Pyramid scheme accused faces asset sale

A COURT yesterday paved the way for Anglo Irish Bank to sell off the assets of alleged pyramid scheme operator Breifne O’Brien in a bid to reduce his alleged €13 million borrowings to the bank and its subsidiaries.

The assets include properties in Dublin, Paris and England, a car showroom in Munich, and shares in an investment fund in Boston, and are valued at more than €11 million, according to an affidavit from the bank.

Colm O hOisín SC, for Anglo, had applied to the Commercial Court to vary a December 2008 order freezing below €18m the accounts of Mr O’Brien, formerly with an address at Invergarry, Silchester Road, Glenageary, but now with an address in Thomastown, Co Kilkenny.
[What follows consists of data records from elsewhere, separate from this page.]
Calculated properties

Q: What does PBE+D3(BJ) give for the (110) surface of zinc-blende ZnS (F-43m) (5.7 Å film)?
A: The EA is 3.58 eV.
As measured, the (110) surface of ZnS (F-43m) has an electron affinity of 3.8 eV ((110) face, photoemission ionisation energy minus band gap).

Q: What does PBEsol give for the (010) surface of TiGeSi (Fdd2) (8.6 Å film)?
A: The WF is 3.97 eV.

Q: What does MACE-MPA-0 (machine-learned potential) give for Cs5RbCl6 (P-3m1)?
A: The bulk elastic modulus is 14 GPa.

Task: estimate the LDA result for a thin (110)-oriented layer of TaTiRu2 (about 9 Å thick, with nickel in place of the outermost ruthenium).
Answer: WF 4.31 eV

Q: What does r2SCAN give for the Bi_{Sn} defect in ordered Sn0.5Si0.5O2 (P-42_1m) (sublattice concentration 1/4)?
A: The energy of substitution is 3.86 eV.

Task: estimate the ADP (force field) result for hcp Ni (0001) (P6_3/mmc) (16.1 Å thin film).
Answer: E_surf 1.92 J/m^2
Experiment gives Ni (Fm-3m) a mean surface energy of 1.94 J/m² (at melting point, in vacuum, zero creep).

Task: estimate the PBEsol result for NaBa2ReO6 (Fm-3m).
Answer: average volume per atom 14.3 Å^3/atom
In experiments on it, the volume is 14.18 Å³/atom (diffraction).

Task: estimate the LDA result for a neutral Hf vacancy in HfSnO4 (P21/m) (24-atom cell, from the pure elements).
Answer: ΔEf 17.77 eV

Q: What does r2SCAN give for WMo5 (100) (C2/m) (15.4 Å thin film)?
A: The E_surf is 3.14 J/m^2.

Task: estimate the LDA result for the N_{i}⁰ defect in phenacite-type Ge3N4 (Ge-rich environment, 28 atoms per supercell) (remark: doubtful: it includes the strain energy of another functional's geometry).
Answer: ΔEf 4.93 eV

Task: estimate the PBEsol result for cuprite-type Ag2O (111) (5.4 Å thin film).
Answer: EA 4.66 eV

Q: What does PBE+D3 give for the (10-10) surface of MgGeN2 (R-3m) (5.1 Å film) (remark: doubtful: it includes the strain energy of another functional's geometry)?
A: The E_surf is 2.10 J/m^2.

Q: What does PBE give for CaPbB4C4 (I422)?
A: The a is 5.381 Å and the unit-cell parameter c is 8.089 Å.

Task: estimate the GFN1-xTB (tight binding) result for the V_{Ge}⁰ defect in Ge (Ia-3) (simulation box of 32 atoms).
Answer: electronic DOS in a window of about ±0.4 eV centered on the Fermi energy 0.313 states/eV per atom

Task: estimate the r2SCAN result for a neutral H interstitial in Hf2Au (I4/mmm) (under -0.75% of biaxial strain in the (001) plane, 27-atom cell, Hf-rich).
Answer: ΔEf -0.46 eV

Q: What does HSE06 give for ZnHgSeTe (11-20) (R3m) (4.3 Å thin film)?
A: The theoretical bandgap energy is 2.59 eV.

Q: What does PBE give for Al substituting for Zn in Zn2SSe (P-4m2) (under +0.5% of biaxial strain in the (001) plane, 6.25% Al)?
A: The theoretical widest band gap in the vicinity of the Fermi level is 1.422 eV and the theoretical energy gap between occupied and unoccupied states is 0.000 eV.

Q: What does PBEsol give for B2 RhAl (110) (6.4 Å thin film)?
A: The WF is 4.85 eV.

Task: estimate the HSE06 result for HgCd2S2Se (11-20) (P3m1) (6.4 Å thin film).
Answer: valence band maximum below the vacuum level 6.27 eV

Task: estimate the r2SCAN+rVV10 result for Ga2Al3P4As (11-20) (R3m) (7.8 Å thin film) (remark: doubtful: it includes the strain energy of another functional's geometry).
Answer: E_surf 1.07 J/m^2

Q: What does PBE+D3(BJ) give for ordered Li2Se0.75S0.25 (Pm-3m)?
A: The theoretical bandgap energy is 3.68 eV.

Q: What does r2SCAN give for the (010) surface of TaNb (Cmmm) (18.6 Å film)?
A: The electronic DOS in a window of about ±0.2 eV centered on the Fermi energy is 1.207 states/eV per atom.

Q: What does PBEsol give for Ca4SbAsSe (P3m1) (remark: doubtful)?
A: The ⟨ε∞⟩ is 7.428.

Task: estimate the PBE result for LuZrSb (I4/mmm).
Answer: electronic DOS in a window of about ±0.2 eV centered on the Fermi energy 0.946 states/eV per atom

Task: estimate the PBEsol result for the Al_{Si} defect in GeSi2N4 (I-42d) (sublattice concentration 1/8).
Answer: a 6.582 Å, unit-cell parameter c 6.666 Å, avg. dopant–NN distance (4 neighbors) 1.859 Å and volume change per atom 1.575 %

Q: What does PBE give for the S_{O} defect (site 2 of 2) in SiO2 (P6_322) (sublattice concentration 1/24)?
A: The a is 5.087 Å, the unit-cell parameter c is 8.841 Å, the avg. dopant–NN distance (2 neighbors) is 2.106 Å and the volume change per atom is 1.902 %.

Q: What does PET-OMat-S (machine-learned potential) give for Cs2SnGeBrCl5 (Pmmm)?
A: The Hill shear modulus is 11.01 GPa, the E_Hill is 28.61 GPa and the ω_max(Γ) of the simulation cell is 220.3 cm⁻¹.

Q: What does PBE give for Al8C3Si2Ge (Cm)?
A: The calculated density is 2.811 g/cm3, the avg. NN distance rNN is 2.160 Å, the a is 18.99 Å, the unit cell dimension b is 3.157 Å, the unit-cell parameter c is 7.546 Å and the lattice angle β of the conventional cell is 96.16 degrees.

Q: What does SCAN give for Ta2O5 (010) (Cmmm) (6.6 Å thin film)?
A: The valence band maximum below the vacuum level is 5.92 eV.

Q: What does PBEsol give for InScGa2O6 (R3)?
A: The average volume per atom is 10.9 Å^3/atom.

Task: estimate the optB88-vdW result for a neutral Se vacancy (site 2 of 4) in TaMo3S4Se4 (P3m1) (36-atom cell).
Answer: electronic DOS in a window of about ±0.4 eV centered on the Fermi energy 0.249 states/eV per atom

Task: estimate the PET-OMat-S (machine-learned potential) result for the Al_{Ge} defect in GeSi5 (P-1) (sublattice concentration 1/4).
Answer: energy of substitution 0.59 eV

The bank had said it believed it was entitled to act to enforce its securities without any variation, but had brought its application in case a variation was necessary.

John Hennessy SC, for brothers Louis and Robert Dowley of Carrick-on-Suir, Co Tipperary, who gave Mr O’Brien some €3m to invest, opposed any variation and disputed Anglo’s entitlement to seek it.

The brothers are among several investors who have secured judgment for sums totalling some €18m against Mr O’Brien, over allegedly operating a “pyramid” investment scheme over some 15 years and misappropriating millions from several investors to fund his personal lifestyle and business interests.

Mr Justice Kelly Peter earlier this year referred papers to Garda fraud detectives after saying they disclosed evidence relating to the commission of a series of criminal offences.

Mr Justice Frank Clarke said Anglo’s application yesterday raised an important issue about the position of financial institutions who afford facilities to persons later made the subject of freezing orders. The issue related to the entitlement of institutions to exercise rights they would normally have to enforce their own securities, including the right to “set off” accounts in credit against accounts in debit or to, for example, sell a property on which a loan was secured.

The freezing order was directed against Mr O’Brien and restrained him dissipating his assets or reducing them below the set value, the judge said. The bank was not itself governed by the order except in the sense it was required not to act to aid and abet the frustration of the order.

Unless there was specific wording to that effect, a typical freezing order does not stop a bank exercising its right of set off or acting to realise a security provided the right to set off predated the notification to the bank of the making of the freezing order, the judge ruled. On that basis, there was no necessity for the court to make a variation of the freezing order in this case and he said he would refuse the application.